◆ Text block:
____
Carlos Carvalhal's second victory in charge of the Swans was further evidence of the manager bounce effect, as was Paul Lambert's 2-0 win for Stoke City against Huddersfield Town. Together, these two results made the relegation battle tighter than ever; there is now just six points between 20th and 10th.
Here are three things we learnt from the weekend action:
1) Arsenal's reversion to a back four solidifies midfield
Arsene Wenger doesn't like changing formation, but for the first time in the league this season he reverted to the 4-2-3-1 system that has defined the vast majority of his 22 year career in north London. The result was a considerably more resilient central midfield and simpler roles for Alex Iwobi and Alexandre Lacazette, both of whom have struggled for form this season.
Nacho Monreal, who scored a goal and assisted two more, also seemed to benefit from a less complex role in the side. He frequently overlapped Iwobi from the left to good effect, allowing the Nigerian to find space when drifting inside. But the biggest reason for Arsenal's success was their control of central midfield, with Mohamed Elneny at the base allowing Jack Wilshere to roam forward without pressure.
____
◆ Explore the material:
1. Check each statement against the football text. Reply yes or no for each one and quote the deciding words exactly.
(a) Stoke City lost to Huddersfield Town.
(b) Wenger had already used the 4-2-3-1 system in the league earlier this season.
(c) Iwobi and Lacazette have both struggled for form this season.
2. Using the football text, answer the following.
(a) How many points lie between 20th and 10th?
(b) How many goals did Nacho Monreal assist?
(c) Which player was at the base of Arsenal's central midfield?

◆ Provided data:
____
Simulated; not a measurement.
{"formula": "Ni2Cu3Zn3", "space_group": "Pmmm", "property": "relaxed structure and formation energy", "method": {"name": "r²SCAN", "program": "dft", "known_error": "On alloys and other crystals with few anions or none in our tests, it missed measured formation enthalpies by 0.05 eV per atom and volumes by 1.5% on average. Its competing phases and elements may have used any of our builds. Put on one zero, their energies agreed within 0.13 meV per atom in nine of ten, but about one magnetic run in fifty ended in another state."}, "notes": ["A learned potential took the relaxation's first steps, and DFT finished it. No distortion of lower symmetry was looked for, except any that an order of spins or orbitals brings, so the crystal may be unstable against one.", "The hull is built from a list of measured and predicted phases of these elements, in the same method. Most of those were relaxed by a learned potential and then loosely by DFT, which in a few left the potential's cell as it was.", "In our tests the cohesive energies of 22 transition metals missed by 0.4 eV per atom on average, and a compound carries its elements' errors in proportion.", "The states at the Fermi level are averaged over about 0.1 eV.", "A label such as Cu1 counts that element's sites, in the structure's order.", "The formation energy is relative to ferromagnetic fcc Ni, fcc Cu and hcp Zn.", "Our list of phases has no other structure of this formula, so none was compared."], "structure": {"cell": {"a": 3.636, "b": 3.69, "c": 7.003}, "sites": [["Ni", "2q", 0, 0, 0.2507], ["Cu", "1e", 0, 0.5, 0], ["Cu", "2t", 0.5, 0.5, 0.2469], ["Zn", "1b", 0.5, 0, 0], ["Zn", "1d", 0.5, 0, 0.5], ["Zn", "1g", 0, 0.5, 0.5]], "relaxed_in": "r²SCAN", "before_relaxation": {"source": "a calculated one from the Alexandria database", "space_group": "Pmmm", "cell": {"a": 3.693, "b": 3.729, "c": 7.137}, "sites": [["Ni", "2q", 0, 0, 0.2498], ["Cu", "1e", 0, 0.5, 0], ["Cu", "2t", 0.5, 0.5, 0.247], ["Zn", "1b", 0.5, 0, 0], ["Zn", "1d", 0.5, 0, 0.5], ["Zn", "1g", 0, 0.5, 0.5]]}}, "values": {"formation_energy_eV_per_atom": -0.142, "energy_above_hull_meV_per_atom": 23, "cohesive_energy_eV_per_atom": 3.32, "band_gap_eV": 0.0, "states_at_fermi_level_per_eV_per_atom": 0.4, "unenhanced_sommerfeld_coefficient_mJ_per_K2_per_mol_of_atoms": 0.94, "density_g_per_cm3": 8.91, "volume_Å3_per_atom": 11.74, "magnetic_order": "none", "dimensions_of_bonding": 3, "is_polar": false, "nearest_neighbours_Å": {"Cu–Cu": 2.51, "Ni–Zn": 2.52, "Cu–Zn": 2.53}, "neighbours": {"Ni": "6 Zn (2 at 2.52, 2 at 2.53 and 2 at 2.54 Å) and 6 Cu (2 at 2.55 and 4 at 2.59 Å) [cuboctahedron]", "Cu1": "4 Cu at 2.51 Å, 4 Ni at 2.55 Å and 4 Zn at 2.59 Å [cuboctahedron]", "Cu2": "2 Cu at 2.51 Å, 6 Zn (2 at 2.53, 2 at 2.54 and 2 at 2.56 Å) and 4 Ni at 2.59 Å [cuboctahedron]", "Zn1": "4 Ni at 2.53 Å and 8 Cu (4 at 2.53 and 4 at 2.59 Å) [cuboctahedron]", "Zn2": "4 Ni at 2.52 Å, 4 Cu at 2.56 Å and 4 Zn at 2.59 Å [cuboctahedron]", "Zn3": "4 Cu at 2.54 Å, 4 Ni at 2.54 Å and 4 Zn at 2.59 Å [cuboctahedron]"}, "shortest_distances_of_other_pairs_Å": {"Ni–Ni": 3.49}, "lowest_mixture_of_other_formulas": [{"formula": "Cu3Zn", "space_group": "Pm-3m", "share_of_atoms": 0.5, "formation_energy_eV_per_atom": -0.076, "structure_is_by_analogy": true}, {"formula": "NiZn", "space_group": "P4/mmm", "share_of_atoms": 0.5, "formation_energy_eV_per_atom": -0.254, "structure_is_from": "the Materials Project"}], "energy_above_that_mixture_meV_per_atom": 23}, "notes_on_the_results": {"notes": ["The relaxed crystal is itself among the listed phases, one from Alexandria.", "No lower state came from starting with parallel or opposed spins."]}, "run_times": {"relaxation_and_ground_state": ["The learned potential PET-OMat, first guess at the structure, which DFT may not use (8 atoms): 11 s on 4 vCPUs (Intel Xeon).", "r²SCAN single point, 9 runs (8 atoms): from 9 s (392 k-points, light settings) to 35 s (392 k-points, spin-polarised, light settings) on 4 vCPUs (AMD EPYC), summing to 2.9 min.", "r²SCAN single point, 4 runs (16 atoms, 192 k-points, spin-polarised, light settings): 9 to 16 s each on 16 vCPUs (AMD EPYC), summing to 49 s.", "r²SCAN relaxation, 2 runs (8 atoms): 11 s (392 k-points, 7 steps) and 17 s (900 k-points, 5 steps) on 16 vCPUs (AMD EPYC).", "r²SCAN single point with band energies (8 atoms, 448 k-points, bands at 390 k-points): 10 s on 16 vCPUs (AMD EPYC).", "Together these used 36 vCPU-minutes."]}}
____
◆ Answers per task:
1.
(a) No: "Paul Lambert's 2-0 win for Stoke City against Huddersfield Town"
(b) No: "for the first time in the league this season he reverted to the 4-2-3-1 system"
(c) Yes: "both of whom have struggled for form this season"

2.
(a) Six
(b) Two
(c) Mohamed Elneny